Blair - who eased past Welling Town in the Challenge Cup on Tuesday night - were heading out of the Trophy on Saturday after trailing 2-1 in extra-time at Punjab United, before referee Harry Phillips abandoned the fixture with 105 minutes played.
Blair had led after just nine minutes when Kieran Sharp headed home a Harry Brown corner, but for the second week running - having played at Punjab the week before - they conceded a 90th-minute equaliser.
Scott Porter admitted that goal had rocked his Blair side and they were “dead on their feet” as Paul Vines added a second for Punjab in extra-time.
The Blair boss admitted the surface wasn’t in great condition prior to kick-off and there was a debate in the middle of the pitch during half-time of extra-time over whether to continue.
Porter said: “To go into extra-time with them scoring a last-minute equaliser for the second week on the trot knocked the stuffing out of everyone.
“In the first half of extra-time they got the goal and we were dead on our feet, we were never going to win that game, simple as that.
“Everyone could see it. The goal at the end [of normal time] knocked us for six. It’s a tough place to go, the pitch was very heavy again, conditions played their part the week before.

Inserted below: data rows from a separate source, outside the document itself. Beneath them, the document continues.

Computed values

Formula & Symmetry & System & Functional & Remark & Result \\
\hline
trigonal W$_2$MoCrN$_4$ & P$\bar{3}$m1 & - & PBEsol & doubtful & DOS within ~0.4 eV of E$_F$ 0.500 states/eV per atom \\
PdSe2 & Pa-3 & As substituting for Se, 12.5% As & LDA & - & DOS within ~0.4 eV of E$_F$ 0.529 states/eV per atom \\
alpha-PbO2-type ZnF$_2$ & - & Cu atom occupying a Zn lattice site (CuZn), with 25% copper & rev-vdW-DF2+U & - & total spin moment per cell 1 μ_B; largest single-site spin moment (m$_{max}$) 0.862 μ_B \\
orthorhombic HfTa$_3$WC$_5$ & Imm2 & - & PBEsol & - & DOS within ~0.4 eV of E$_F$ 0.326 states/eV per atom \\
tetragonal Nb$_5$Ge$_3$ & - & - & rev-vdW-DF2 & - & DOS within ~0.4 eV of E$_F$ 0.448 states/eV per atom \\
monoclinic WMo$_3$Se$_2$Te$_6$ & Pm & nanosheet, N = 2 layers & PBE+D3(BJ) & doubtful & E$_{vac}$ − E$_F$ 4.8 eV \\
A15 Mo$_3$Ir & - & Ni atom occupying an Ir lattice site (NiIr), 1 out of 8 & rSCAN & doubtful: it includes the strain energy of another functional's geometry & substitutional energy 0.6 eV \\
LiRh2Si2 & P4/mbm & Sb substituting for Si, 1 in 12 & r²SCAN+SOC & - & DOS within ~0.4 eV of E$_F$ 0.263 states/eV per atom \\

First-principles data

1. Rb$_3$CrTe$_4$ (space group I-43m): GGA-PBEsol total magnetic moment per atom 0.1 Bohr magnetons per atom
2. TaCo$_2$Ni (space group I-4m2): r²SCAN total magnetic moment per atom 0.5 Bohr magnetons per atom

Computed values

Compound; System; Method; Remark; Charge state q(EF = EF,electrode) [e]; Number of electrons the electrode gains from the defect, from Bader analysis; Q_Bader(H) [e]; Nearest-neighbour distance of the H atom (H–Hf) [Å]
interstitial hydrogen in a monoclinic HfO2(010) stack between TiN(001) electrodes; 9.4×10¹³ defects/cm² in monoclinic HfO2, 7.8 Å from the electrode's outermost atomic layer at interface 1; DFT-r2SCAN; one site in one model; -1; -0.42; -0.56; 1.93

[MS2] K2Zn(CN)4 (space group Fd-3m): elastic stiffness constant C33 = 26.0 GPa, elastic stiffness constant C44 = 3.8 GPa, elastic stiffness constant C66 = 3.8 GPa
[SCAN] chalcopyrite copper gallium diselenide: elastic stiffness constant C33 = 96.1 GPa, elastic stiffness constant C44 = 43.9 GPa, elastic stiffness constant C66 = 45.8 GPa
[HSE06+D3] fluorite-type strontium chloride (space group Fm-3m): elastic stiffness constant C33 = 76.8 GPa, elastic stiffness constant C44 = 10.6 GPa, elastic stiffness constant C66 = 10.6 GPa [experiment: C44 9.45 GPa (fluorite, single crystal, 300 K, ultrasonic)]
[DFT-LDA] rock-salt SmS (space group Fm-3m), 4f electrons in the valence: elastic stiffness constant C33 = 201 GPa, elastic stiffness constant C44 = 32.6 GPa, elastic stiffness constant C66 = 32.6 GPa [experiment: C44 26.9 GPa (cubic)]
[r2SCANh] rhombohedral antimony: elastic stiffness constant C33 = 31.0 GPa, elastic stiffness constant C44 = 31.1 GPa, elastic stiffness constant C66 = 36.1 GPa [experiment: C33 44.5 GPa (single crystal, 298 K), C44 39.5 GPa (295 K, quoted from Pace et al.), C66 34.2 GPa (single crystal, ultrasonic pulse echo)]
[BEEF-vdW] bütschliite K2CaC2O6: elastic stiffness constant C33 = 46.8 GPa, elastic stiffness constant C44 = 12.7 GPa, elastic stiffness constant C66 = 38.2 GPa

“The referee called me over and asked what I thought. I didn’t want to be a scapegoat, I told him it was nothing to do with me, I am a manager, he had to take responsibility.
“I had 11 players to worry about, he had 22 to worry about. I said ‘you are the referee, you make the decision’ and he ran up the other end and it was rock hard. He called it off, that was that.
“It gives us a lifeline. I can see their frustration, massively, because we were gone. It wasn’t my decision it was the referee’s.”
The quarter-final will be replayed at Punjab this Tuesday.
Blair had little time to recover from a tough weekend but comfortably beat Welling Town 6-2 in the Challenge Cup Third Round on Tuesday night.
Both teams were reduced to 10 men early on after Joe Kane was involved in an altercation with an opposing player, leading to both receiving red cards. From the resulting free-kick Brown put Blair in front.
Harvey Welford’s goal doubled their advantage but Rob Gilman headed past his own keeper.
Brown put them 3-1 up from the penalty spot, Gilman nodded one into the right net for four, Welford lobbed in a fifth and Fjord Rogers made it six before Blair conceded their now customary last-minute goal.
Blair are away to Glebe this Saturday.